WHAT YOU HAVE TO DO -
Leaving nothing out, set down all the data exactly.

SUPPLIED DATA -

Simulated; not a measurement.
{"formula": "TlAsO4", "space_group": "Cmcm", "property": "effective masses", "method": {"name": "r²SCAN without spin–orbit coupling or phonons, as the bare bands' conductivity masses, averaged over each edge's carriers at 300 K", "program": "The DFT code and BoltzTraP2 26.3.1"}, "notes": ["A carrier's mass is the harmonic mean over directions.", "The distance to the next band is the least at one k-point, among the states within 0.1 eV of the edge.", "Coordinates of k are in the reciprocal axes of the conventional cell.", "The remaining notes are on the crystal's structure and ground state.", "The gap in r²SCAN is typically 20 to 30% too narrow, by our tests."], "caution": "Some of these results are doubtful; see the notes after them.", "values": {"electron_mass_mₑ": 0.29, "electron_masses_by_direction_mₑ": {"along b": 0.27, "along a": 0.28, "along c": 0.32}, "electron_density_of_states_mass_mₑ": 0.28, "effective_density_of_conduction_states_at_300_K_per_cm3": 3.8e+18, "conduction_bottom_at": "Γ", "distance_to_the_next_conduction_band_eV": 3.35, "hole_mass_mₑ": 2.1, "hole_masses_by_direction_mₑ": {"along a": 1.6, "along c": 2.2, "along b": 2.7}, "hole_density_of_states_mass_mₑ": 2.3, "effective_density_of_valence_states_at_300_K_per_cm3": 8.7e+19, "valence_top_at": "zone-boundary point k = (0, 1, 0)", "distance_to_the_next_valence_band_eV": 0.0}, "structure": {"cell": {"a": 5.707, "b": 8.176, "c": 7.25}, "sites": [["Tl", "4a", 0, 0, 0], ["As", "4c", 0, 0.359, 0.25], ["O", "8f", 0, 0.2591, 0.0478], ["O", "8g", 0.2454, 0.4792, 0.25]], "relaxed_in": "r²SCAN", "starting_structure": "a calculated one from the Open Quantum Materials Database"}, "ground_state": {"method": "r²SCAN", "program": "dft", "energy_above_hull_meV_per_atom": 0, "magnetic_order": "none"}, "notes_on_the_results": {"notes": ["The gap of these bands, 1.11 eV, is well under HSE06's with spin–orbit coupling, 2.08, so a light band's mass is probably too light."], "on_the_method": {"known_error": "These bands' gap is far from HSE06's, which our tests don't cover, and a light band's mass can then be off by a factor of two or more."}}, "run_times": {"this_property": ["r²SCAN single point with band energies, 2 runs (12 atoms, 60 k-points): 8 s (bands at 69 k-points) and 10 s (bands at 73 k-points) on 4 vCPUs (AMD EPYC).", "r²SCAN single point with band energies, 4 runs (12 atoms, 60 k-points): from 5 s to 8 s (both of those: bands at 320 k-points) on 16 vCPUs (AMD EPYC), summing to 27 s.", "BoltzTraP2, band interpolation and Boltzmann transport (12 atoms, 4 bands, 560 irreducible k-points): 23 s on 4 vCPUs (Intel Xeon).", "Together these used 9.9 vCPU-minutes."]}}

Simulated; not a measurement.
{"formula": "CsKNbSeS2", "space_group": "P-1", "property": "spin–orbit splittings at the band edges", "method": {"name": "r²SCAN with spin–orbit coupling", "program": "dft", "known_error": "In our tests on 11 semiconductors with no atom heavier than tellurium, r²SCAN's split-off energies were typically 5% under the measured ones (in Carrier and Wei, arXiv:cond-mat/0403409), while its gaps are usually too narrow, and its spin splittings have had only one test against measurement (Sakano et al., arXiv:1205.3005)."}, "notes": ["The bands, and so the gap, were made self-consistent with spin–orbit coupling, with no atom moved.", "The crystal has an inversion, which with time reversal keeps every level twofold, so no band's spins are split.", "Coordinates of k are in the reciprocal axes of the conventional cell.", "The remaining notes are on the crystal's structure and ground state.", "The gap in r²SCAN+rVV10 is typically 20 to 30% too narrow, by our tests."], "values": {"r²SCAN_gap_without_the_coupling_eV": 1.13, "r²SCAN_gap_with_the_coupling_eV": 1.13, "valence_top_at": "zone-boundary point k = (0.5, 0.5, 0)", "conduction_bottom_at": "Γ", "valence_spin_splitting_meV": 0, "valence_spin_splitting_coefficient_α_eV_Å": 0, "conduction_spin_splitting_meV": 0, "conduction_spin_splitting_coefficient_α_eV_Å": 0}, "structure": {"cell": {"a": 7.226, "b": 7.825, "c": 8.576, "alpha": 75.8, "beta": 66.41, "gamma": 63.43}, "sites": [["Cs", "2i", 0.2116, 0.4116, 0.1859], ["K", "2i", 0.4254, 0.8251, 0.345], ["Nb", "2i", 0.1142, 0.9476, 0.8236], ["Se", "2i", 0.3027, 0.6219, 0.7438], ["S", "2i", 0.134, 0.1682, 0.597], ["S", "2i", 0.2604, -0.013, 0.01]], "relaxed_in": "r²SCAN+rVV10", "starting_structure": "a calculated one from the Open Quantum Materials Database"}, "ground_state": {"method": "r²SCAN+rVV10", "program": "dft", "energy_above_hull_meV_per_atom": 49, "magnetic_order": "none"}, "notes_on_the_results": {"notes": ["Without the coupling, neither edge is a threefold level that lies clear of the other bands, so no split-off energy is given."]}, "run_times": {"this_property": ["r²SCAN single point (12 atoms, 36 k-points): 16 s on 4 vCPUs (Intel Xeon).", "r²SCAN single point (12 atoms, 100 k-points): 11 s on 16 vCPUs (Intel Xeon).", "r²SCAN single point with band energies, 2 runs (12 atoms, 36 k-points): 10 s (bands at 52 k-points) and 11 s (bands at 120 k-points) on 16 vCPUs (Intel Xeon).", "r²SCAN+SOC single point with band energies (12 atoms, 36 k-points, with a search for the band edges over many further k-points): 20 s on 16 vCPUs (Intel Xeon).", "Together these used 15 vCPU-minutes."]}}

RESULT OF THIS EXERCISE -
Simulated; not a measurement.
{"formula": "TlAsO4", "space_group": "Cmcm", "property": "effective masses", "method": {"name": "r²SCAN without spin–orbit coupling or phonons, as the bare bands' conductivity masses, averaged over each edge's carriers at 300 K", "program": "The DFT code and BoltzTraP2 26.3.1"}, "notes": ["A carrier's mass is the harmonic mean over directions.", "The distance to the next band is the least at one k-point, among the states within 0.1 eV of the edge.", "Coordinates of k are in the reciprocal axes of the conventional cell.", "The remaining notes are on the crystal's structure and ground state.", "The gap in r²SCAN is typically 20 to 30% too narrow, by our tests."], "caution": "Some of these results are doubtful; see the notes after them.", "values": {"electron_mass_mₑ": 0.29, "electron_masses_by_direction_mₑ": {"along b": 0.27, "along a": 0.28, "along c": 0.32}, "electron_density_of_states_mass_mₑ": 0.28, "effective_density_of_conduction_states_at_300_K_per_cm3": 3.8e+18, "conduction_bottom_at": "Γ", "distance_to_the_next_conduction_band_eV": 3.35, "hole_mass_mₑ": 2.1, "hole_masses_by_direction_mₑ": {"along a": 1.6, "along c": 2.2, "along b": 2.7}, "hole_density_of_states_mass_mₑ": 2.3, "effective_density_of_valence_states_at_300_K_per_cm3": 8.7e+19, "valence_top_at": "zone-boundary point k = (0, 1, 0)", "distance_to_the_next_valence_band_eV": 0.0}, "structure": {"cell": {"a": 5.707, "b": 8.176, "c": 7.25}, "sites": [["Tl", "4a", 0, 0, 0], ["As", "4c", 0, 0.359, 0.25], ["O", "8f", 0, 0.2591, 0.0478], ["O", "8g", 0.2454, 0.4792, 0.25]], "relaxed_in": "r²SCAN", "starting_structure": "a calculated one from the Open Quantum Materials Database"}, "ground_state": {"method": "r²SCAN", "program": "dft", "energy_above_hull_meV_per_atom": 0, "magnetic_order": "none"}, "notes_on_the_results": {"notes": ["The gap of these bands, 1.11 eV, is well under HSE06's with spin–orbit coupling, 2.08, so a light band's mass is probably too light."], "on_the_method": {"known_error": "These bands' gap is far from HSE06's, which our tests don't cover, and a light band's mass can then be off by a factor of two or more."}}, "run_times": {"this_property": ["r²SCAN single point with band energies, 2 runs (12 atoms, 60 k-points): 8 s (bands at 69 k-points) and 10 s (bands at 73 k-points) on 4 vCPUs (AMD EPYC).", "r²SCAN single point with band energies, 4 runs (12 atoms, 60 k-points): from 5 s to 8 s (both of those: bands at 320 k-points) on 16 vCPUs (AMD EPYC), summing to 27 s.", "BoltzTraP2, band interpolation and Boltzmann transport (12 atoms, 4 bands, 560 irreducible k-points): 23 s on 4 vCPUs (Intel Xeon).", "Together these used 9.9 vCPU-minutes."]}}

Simulated; not a measurement.
{"formula": "CsKNbSeS2", "space_group": "P-1", "property": "spin–orbit splittings at the band edges", "method": {"name": "r²SCAN with spin–orbit coupling", "program": "dft", "known_error": "In our tests on 11 semiconductors with no atom heavier than tellurium, r²SCAN's split-off energies were typically 5% under the measured ones (in Carrier and Wei, arXiv:cond-mat/0403409), while its gaps are usually too narrow, and its spin splittings have had only one test against measurement (Sakano et al., arXiv:1205.3005)."}, "notes": ["The bands, and so the gap, were made self-consistent with spin–orbit coupling, with no atom moved.", "The crystal has an inversion, which with time reversal keeps every level twofold, so no band's spins are split.", "Coordinates of k are in the reciprocal axes of the conventional cell.", "The remaining notes are on the crystal's structure and ground state.", "The gap in r²SCAN+rVV10 is typically 20 to 30% too narrow, by our tests."], "values": {"r²SCAN_gap_without_the_coupling_eV": 1.13, "r²SCAN_gap_with_the_coupling_eV": 1.13, "valence_top_at": "zone-boundary point k = (0.5, 0.5, 0)", "conduction_bottom_at": "Γ", "valence_spin_splitting_meV": 0, "valence_spin_splitting_coefficient_α_eV_Å": 0, "conduction_spin_splitting_meV": 0, "conduction_spin_splitting_coefficient_α_eV_Å": 0}, "structure": {"cell": {"a": 7.226, "b": 7.825, "c": 8.576, "alpha": 75.8, "beta": 66.41, "gamma": 63.43}, "sites": [["Cs", "2i", 0.2116, 0.4116, 0.1859], ["K", "2i", 0.4254, 0.8251, 0.345], ["Nb", "2i", 0.1142, 0.9476, 0.8236], ["Se", "2i", 0.3027, 0.6219, 0.7438], ["S", "2i", 0.134, 0.1682, 0.597], ["S", "2i", 0.2604, -0.013, 0.01]], "relaxed_in": "r²SCAN+rVV10", "starting_structure": "a calculated one from the Open Quantum Materials Database"}, "ground_state": {"method": "r²SCAN+rVV10", "program": "dft", "energy_above_hull_meV_per_atom": 49, "magnetic_order": "none"}, "notes_on_the_results": {"notes": ["Without the coupling, neither edge is a threefold level that lies clear of the other bands, so no split-off energy is given."]}, "run_times": {"this_property": ["r²SCAN single point (12 atoms, 36 k-points): 16 s on 4 vCPUs (Intel Xeon).", "r²SCAN single point (12 atoms, 100 k-points): 11 s on 16 vCPUs (Intel Xeon).", "r²SCAN single point with band energies, 2 runs (12 atoms, 36 k-points): 10 s (bands at 52 k-points) and 11 s (bands at 120 k-points) on 16 vCPUs (Intel Xeon).", "r²SCAN+SOC single point with band energies (12 atoms, 36 k-points, with a search for the band edges over many further k-points): 20 s on 16 vCPUs (Intel Xeon).", "Together these used 15 vCPU-minutes."]}}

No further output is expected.